The yen climbed the most in almost three months versus the dollar as risk appetite shrank, with Japanese stocks tumbling after a technical signal that they had gained too much, too fast.
Japan’s currency surged 2.7% versus South Korea’s won and 1.7% against the Mexican peso amid speculation the U.S. may reduce monetary easing that’s helped support global markets and as data showed China’s manufacturing contracted. The Swiss franc climbed the most against the euro since the nation’s central bank imposed a currency floor in 2011. The Dollar Index fell after reaching an almost three-year high.

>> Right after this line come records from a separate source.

Machine-learning estimates, not calculations

surrogate r²SCAN+rVV10 run on tetragonal V3B2 (110) covered by hexagonal LaZn5 (10-10) finished: W_sep = 3.68 J m-2
surrogate r²SCAN+rVV10 run on Amm2 BaTiO3(100) on Pa-3 PtP2(100) finished: W_sep = 1.45 J m-2
surrogate r²SCAN+rVV10 run on tetragonal BaWO4 (001) covered by cubic ZrIr3 (100) (remark: this method failed a lab check: work of separation) finished: W_sep = 1.68 J m-2
surrogate r²SCAN+rVV10 run on cubic LaP (100) covered by tetragonal Ta2Ni (110) (remark: this method failed a lab check: work of separation) finished: W_sep = 2.91 J m-2
surrogate r²SCAN+rVV10 run on orthorhombic Ir3Si4 (100) covered by tetragonal NbP (103) finished: W_sep = 2.5 J m-2
surrogate r²SCAN+rVV10 run on tetragonal TaAs (101) covered by hexagonal NiAs (10-11) finished: W_sep = 3.46 J m-2
surrogate r²SCAN+rVV10 run on cubic Ir3Ge7 (100) covered by L10 MnPt (001) finished: W_sep = 3.05 J m-2
surrogate r²SCAN+rVV10 run on cubic TiIr3 (111) covered by hexagonal Ni3N (0001) finished: W_sep = 5.32 J m-2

Machine-learned estimates follow: all values approximate what the named method would give, and none is a calculation or measurement. Some random noise has been added.

The ML-predicted r2SCAN+rVV10 value of the work of separation (relaxed, with the impurity staying on whichever surface gives the lower energy) for Tl(0001)/B-ended W2B(001) (CuAl2 structure) with 0.42 ML of F between film and substrate (remark: this method has passed no lab check, and failed one on pairs that react) is 1.3 J/m².
When the nearest-neighbour configuration of the Zr interstitial and Be occupying one Si site in Si is treated with ML-predicted HSE06, the binding energy (cost of moving the two defects far apart, all species neutral) is 2.42 eV.
Here the neutral binding energy (referenced to the two isolated neutral defects, positive if pairing is favoured) for Ti substituting for Si next to an interstitial Na atom in silicon is given by ML-predicted HSE06 as 0.90 eV.
At the ML-predicted r2SCAN+rVV10 level, the separation energy per unit area (after relaxation, impurity kept on the side that minimizes the energy) for the NiAl(110)/rutile-type MgF2(100) interface after the addition of Al at an areal density of 6.4 nm^-2 (remark: this method failed a lab check: a work of adhesion's change between two substrates) is 0.64 J/m².
ML-predicted HSE06 predicts the total binding energy (neutral cluster relative to all its separate neutral parts, positive if bound) for the vacancy-dopant cluster InAs3V in silicon to be 7.0 eV.
In the case of the nearest-neighbour configuration of Mg occupying one Zn site and one Co atom in an interstitial position in ZnTe, the pair binding strength (energy by which the neutral pair lies below its separate neutral constituents) from ML-predicted HSE06 is about 0.9 eV.
ML-predicted HSE06 predicts the pair binding energy for Ag occupying one Si site immediately neighbouring a single Zr atom replacing Si in α-quartz SiO2 (remark: all defects neutral) to be 0.2 eV.
The ML-predicted r2SCAN number for the segregation energy (dopant energy at the best interface site minus that inside the semiconductor) of interstitial B at the interface that Si(111) forms with Cd (hcp) (remark: an idealized interface) is -2.14 eV.
The ML-predicted HSE06 value of the binding energy (neutral pair relative to its separate neutral parts, positive if bound) for one N atom in place of a host O atom adjacent to interstitial Al in α-Al2O3 is about 7.0 eV.
The value we adopt for the ML-predicted HSE06 defect binding energy (pair and separate parts all uncharged, positive means bound) of the first-neighbour pair formed by a single Ru interstitial and W at a site normally held by Si in Si (Fd-3m) is 2.14 eV.

Machine-learning estimates, not calculations

Within ML-predicted r²SCAN+rVV10, P4/nmm PrOI(001) on P4/nmm CaHCl(001) is found to have a work of separation of 0.16 J/m2.
Within ML-predicted r²SCAN+rVV10, Bi$_4$Se$_3$(0001)/TiRe(111) is found to have a work of separation of 2.75 J/m2.
Within ML-predicted r²SCAN+rVV10, TiSe$_2$(0001)/CdBr$_2$(0001) [4H polytype] (remark: this method failed a lab check: work of separation) is found to have a work of separation of 0.23 J/m2.
α-W(111)/Sb$_2$Te$_3$(0001) was studied in ML-predicted r²SCAN+rVV10 (remark: this method failed a lab check: work of separation), where its work of separation equals 2.37 J/m2.
CoSn$_2$(110)/Hf$_2$Si(001) was studied in ML-predicted r²SCAN+rVV10, where its work of separation equals 3.52 J/m2.
TaSi$_2$(10$\bar{1}$1)/W$_2$C(010) was studied in ML-predicted r²SCAN+rVV10, where its work of separation equals 4.5 J/m2.
NbFeSb(110)/cubic CuI(100) was studied in ML-predicted r²SCAN+rVV10, where its work of separation equals 0.89 J/m2.
Ta$_2$Si(101)/MgMoN$_2$(0001) was studied in ML-predicted r²SCAN+rVV10 (remark: this method failed a lab check: work of separation), where its work of separation equals 1.87 J/m2.
Within ML-predicted r²SCAN+rVV10, Pnnm RuSb2(110) on P-3m1 ZrS2(0001) is found to have a work of separation of 0.39 J/m2.
Within ML-predicted r²SCAN+rVV10, Pm-3m KNiF3(100) on Pnnm CaCl2(010) is found to have a work of separation of 0.65 J/m2.
P-62m Pt2Ge(10-10) on Fm-3m Ir(100) was studied in ML-predicted r²SCAN+rVV10, where its work of separation equals 4.31 J/m2.
IrGe$_4$(0001)/CoPt(101) was studied in ML-predicted r²SCAN+rVV10, where its work of separation equals 2.93 J/m2.
Within ML-predicted r²SCAN+rVV10, Co$_2$AlSi$_2$(01$\bar{1}$1)/ScTe(10$\bar{1}$1) is found to have a work of separation of 2.2 J/m2.
Within ML-predicted r²SCAN+rVV10, CaTi$_2$O$_4$(010)/Al(110) is found to have a work of separation of 1.81 J/m2.
HoTl(110)/WB(001) was studied in ML-predicted r²SCAN+rVV10, where its work of separation equals 2.95 J/m2.
cubic SrZrO$_3$(100)/CaCl$_2$(100) was studied in ML-predicted r²SCAN+rVV10, where its work of separation equals 0.8 J/m2.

Machine-learning estimates, not calculations

At the estimated hybrid DFT (HSE06) level, Be_Hf-O_i in monoclinic HfO2 (#14) shows a pairing energy (energy released on pairing) for Fermi level at the host's own trapped hole's level of 0.51 eV.
According to ML-hybrid DFT (HSE06), a vanadium dopant on a C site complexed with a Li interstitial defect in 4H-SiC (#186) has a pairing energy (energy released on pairing) for Fermi level in the middle of the gap of 0.37 eV.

Machine-learning estimates, not calculations

SiC (F-43m), O hopping via vacancies, 3C, on C's site, paired with a vacancy of C, charge -1 / ML-predicted HSE06 / migration barrier: 4.04 eV
ZnTe (F-43m), W migration by the vacancy mechanism, zinc-blende, on Zn's site, paired with a vacancy of Zn, charge 0 / ML-estimated r2SCAN / long-range migration barrier: 1.73 eV
HfO2 (Pca21), -3 state of B interstitial, polar orthorhombic / ML-HSE06 / kinetic barrier to long-range diffusion: 1.48 eV
GaP (F-43m), Ge interstitial, q = 0, zinc-blende / ML-r2SCAN / migration barrier: 0.78 eV
zinc-blende AlAs, mobile interstitial P [-1] / estimated HSE06 / energy barrier for diffusion (excluding formation): 0.99 eV
rutile SnO2, N on O's site next to interstitial Li / ML-estimated HSE06 / binding energy when E_F lies at the valence band's top: -1.06 eV
orthorhombic Si2N2O, F_N substitutional defect directly beside the Cr_i defect / ML-HSE06 / complex binding energy, F_N(+2) + Cr_i(+1) → F_N–Cr_i(+3): -1.3 eV
Hf0.5Zr0.5O2 in hafnia's polar orthorhombic form, with Hf and Zr in alternate (001) planes, W_Hf-V_O complex / estimated HSE06 (remark: shallow levels aren't counted) / +1/0 ionization level above the VBM: 3.78 eV
alpha-quartz SiO2 (P3221), nearest-neighbour pair of F at an interstitial site and one Cd atom in place of a host Si atom / ML-HSE06 (remark: shallow levels aren't counted) / energy of the -2/-3 transition above the valence band top: 4.21 eV
diamond cubic Si, Mg at a site normally held by Si and the Ga_Si substitutional defect side by side / ML-predicted HSE06 / binding energy in the neutral charge state: 1.35 eV
quartz-type GeO2, nearest-neighbor pair of selenium replacing an oxygen atom and fluorine at an oxygen site / surrogate HSE06 (remark: shallow levels aren't counted) / +2/+1 ionization level above the VBM: 0.82 eV
monoclinic Ga2O3, interstitial F next to interstitial O / ML-HSE06 / energy released by the reaction F_i(-1) + O_i(+1) → F_i–O_i(0): 1.04 eV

“You have a selloff in equity markets that contributed” to yen gains, Geoffrey Yu, a senior currency strategist at UBS AG in London, said in a phone interview. “Given the correlation, it’s simply risk-off in Japan, yen stronger.”

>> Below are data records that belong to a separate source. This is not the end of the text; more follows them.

Surrogate-model predictions

## orthorhombic NiGe(101)/hexagonal YSi₂(10-11) stack
ML-predicted r2SCAN+rVV10 results
work of separation W_sep: 2.4 J/m²

## cubic K(111)/orthorhombic Cu₂GeTe₃(101) stack
ML-predicted r2SCAN+rVV10 results
work of separation W_sep: 1 J/m²

## tetragonal VNi₃(112)/tetragonal TaRu(110) stack
ML-predicted r2SCAN+rVV10 results
work of separation W_sep: 5.3 J/m²

## orthorhombic SrY₂O₄(001)/tetragonal MnF₂(110) stack
ML-predicted r2SCAN+rVV10 results
work of separation W_sep: 1.2 J/m²

## cubic ZrN(100)/hexagonal TiSe(10-10) stack
ML-predicted r2SCAN+rVV10 results
work of separation W_sep: 0.9 J/m²

## cubic Ca(110)/hexagonal YSi₂(10-11) stack
ML-predicted r2SCAN+rVV10 results
work of separation W_sep: 1.5 J/m²

## cubic LaRh₂(110)/cubic PtIn₂(110) stack
ML-predicted r2SCAN+rVV10 results
work of separation W_sep: 2.5 J/m²

## cubic ScNi₂(111)/cubic InAs(111)A stack
ML-predicted r2SCAN+rVV10 results
remark: this method failed a lab check: work of separation
work of separation W_sep: 2.4 J/m²

## tetragonal Ba₂PbO₄(001)/orthorhombic Ba₂ZnAs₂(010) stack
ML-predicted r2SCAN+rVV10 results
work of separation W_sep: 0.7 J/m²

## cubic CuS₂(100)/cubic PtP₂(100) stack
ML-predicted r2SCAN+rVV10 results
remark: this method failed a lab check: work of separation
work of separation W_sep: 1.3 J/m²

## orthorhombic Ni₂Si(001)/orthorhombic CaAg(111) stack
ML-predicted r2SCAN+rVV10 results
work of separation W_sep: 2.5 J/m²

## cubic Al(111)/cubic BN(111)B stack
ML-predicted r2SCAN+rVV10 results
remark: this method failed a lab check: work of separation
work of separation W_sep: 3.1 J/m²

## cubic C(100)/tetragonal AgGaS₂(101) stack
ML-predicted r2SCAN+rVV10 results
work of separation W_sep: 2.4 J/m²

## Pm-3m YB6(111) on Im-3m Fe(110)
ML-predicted r2SCAN+rVV10 results
work of separation W_sep: 3.2 J/m²

## monoclinic Cu₆Sn₅(110)/hexagonal Ti(0001) stack
ML-predicted r2SCAN+rVV10 results
work of separation W_sep: 3.3 J/m²

## P63/mmc AlTi4N3(0001) on Pnnm CuSe2(001)
ML-predicted r2SCAN+rVV10 results
work of separation W_sep: 4.2 J/m²

## hexagonal Os(0001)/cubic SmRh(100) stack
ML-predicted r2SCAN+rVV10 results
work of separation W_sep: 4.4 J/m²

## hexagonal TaB₂(10-11)/rhombohedral CuGaO₂(01-12) stack
ML-predicted r2SCAN+rVV10 results
remark: this method failed a lab check: work of separation
work of separation W_sep: 1.2 J/m²

## hexagonal Y₅Ge₃(10-10)/cubic Cs(110) stack
ML-predicted r2SCAN+rVV10 results
work of separation W_sep: 0.7 J/m²

## orthorhombic BaH₂(001)/orthorhombic Cu₂MgSiSe₄(010) stack
ML-predicted r2SCAN+rVV10 results
work of separation W_sep: 1 J/m²

## tetragonal PdHg(101)/cubic Pd₁₆S₇(110) stack
ML-predicted r2SCAN+rVV10 results
work of separation W_sep: 2.2 J/m²

## cubic NdCd(111)/cubic KBr(100) stack
ML-predicted r2SCAN+rVV10 results
remark: this method failed a lab check: work of separation
work of separation W_sep: 0.4 J/m²

## cubic ScAl₃(110)/cubic Ta₃Al₂C(110) stack
ML-predicted r2SCAN+rVV10 results
work of separation W_sep: 3.1 J/m²

## tetragonal SrGa₄(112)/cubic ZnRh₂O₄(100) stack
ML-predicted r2SCAN+rVV10 results
remark: this method failed a lab check: work of separation
work of separation W_sep: 3.3 J/m²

The yen strengthened 1.4% to 101.73 per dollar at 1:54 p.m. in New York after climbing as much as 2.3%, the most since Feb. 25. It slid to 103.74 yesterday, the weakest since October 2008. Japan’s currency rose 0.8% to 131.63 per euro. The dollar dropped 0.6% to $1.2939 per euro.
The Dollar Index, which IntercontinentalExchange Inc. uses to track the greenback against currencies of six major U.S. trading partners, fell 0.8% to 83.692 after climbing earlier to 84.498, the highest level since July 2010.
Trading in over-the-counter foreign-exchange options totaled $28 billion, compared with $52 billion yesterday, according to data reported by U.S. banks to the Depository Trust Clearing Corp. and tracked by Bloomberg. Volume in options on the dollar-yen exchange rate was $9.9 billion, the largest share of trades at 30%. Australian-U.S. dollar options were the second most-actively traded, at $3.3 billion, or 10%.
Dollar-yen options trading was 56% above the average for the past five Thursdays at a similar time in the day, according to Bloomberg analysis. Aussie-U.S. dollar options trading was 60% above average.
Japan’s Nikkei 225 stock gauge slid 7.3% after closing yesterday at the highest since 2007. The index’s 14-day relative strength index climbed yesterday to 82.6, exceeding the 70 level some traders see as a signal an asset has risen too far, too quickly. The MSCI World Index dropped 1.3%. U.S. stocks pared losses as data showed sales of new homes climbed to a three-month high of 454,000 homes at an annualized pace. The Standard & Poor’s 500 Index fell 0.5%.
Yields on Japan’s 10-year government bonds reached 0.996%, a 13-month high, before trading at 0.86%.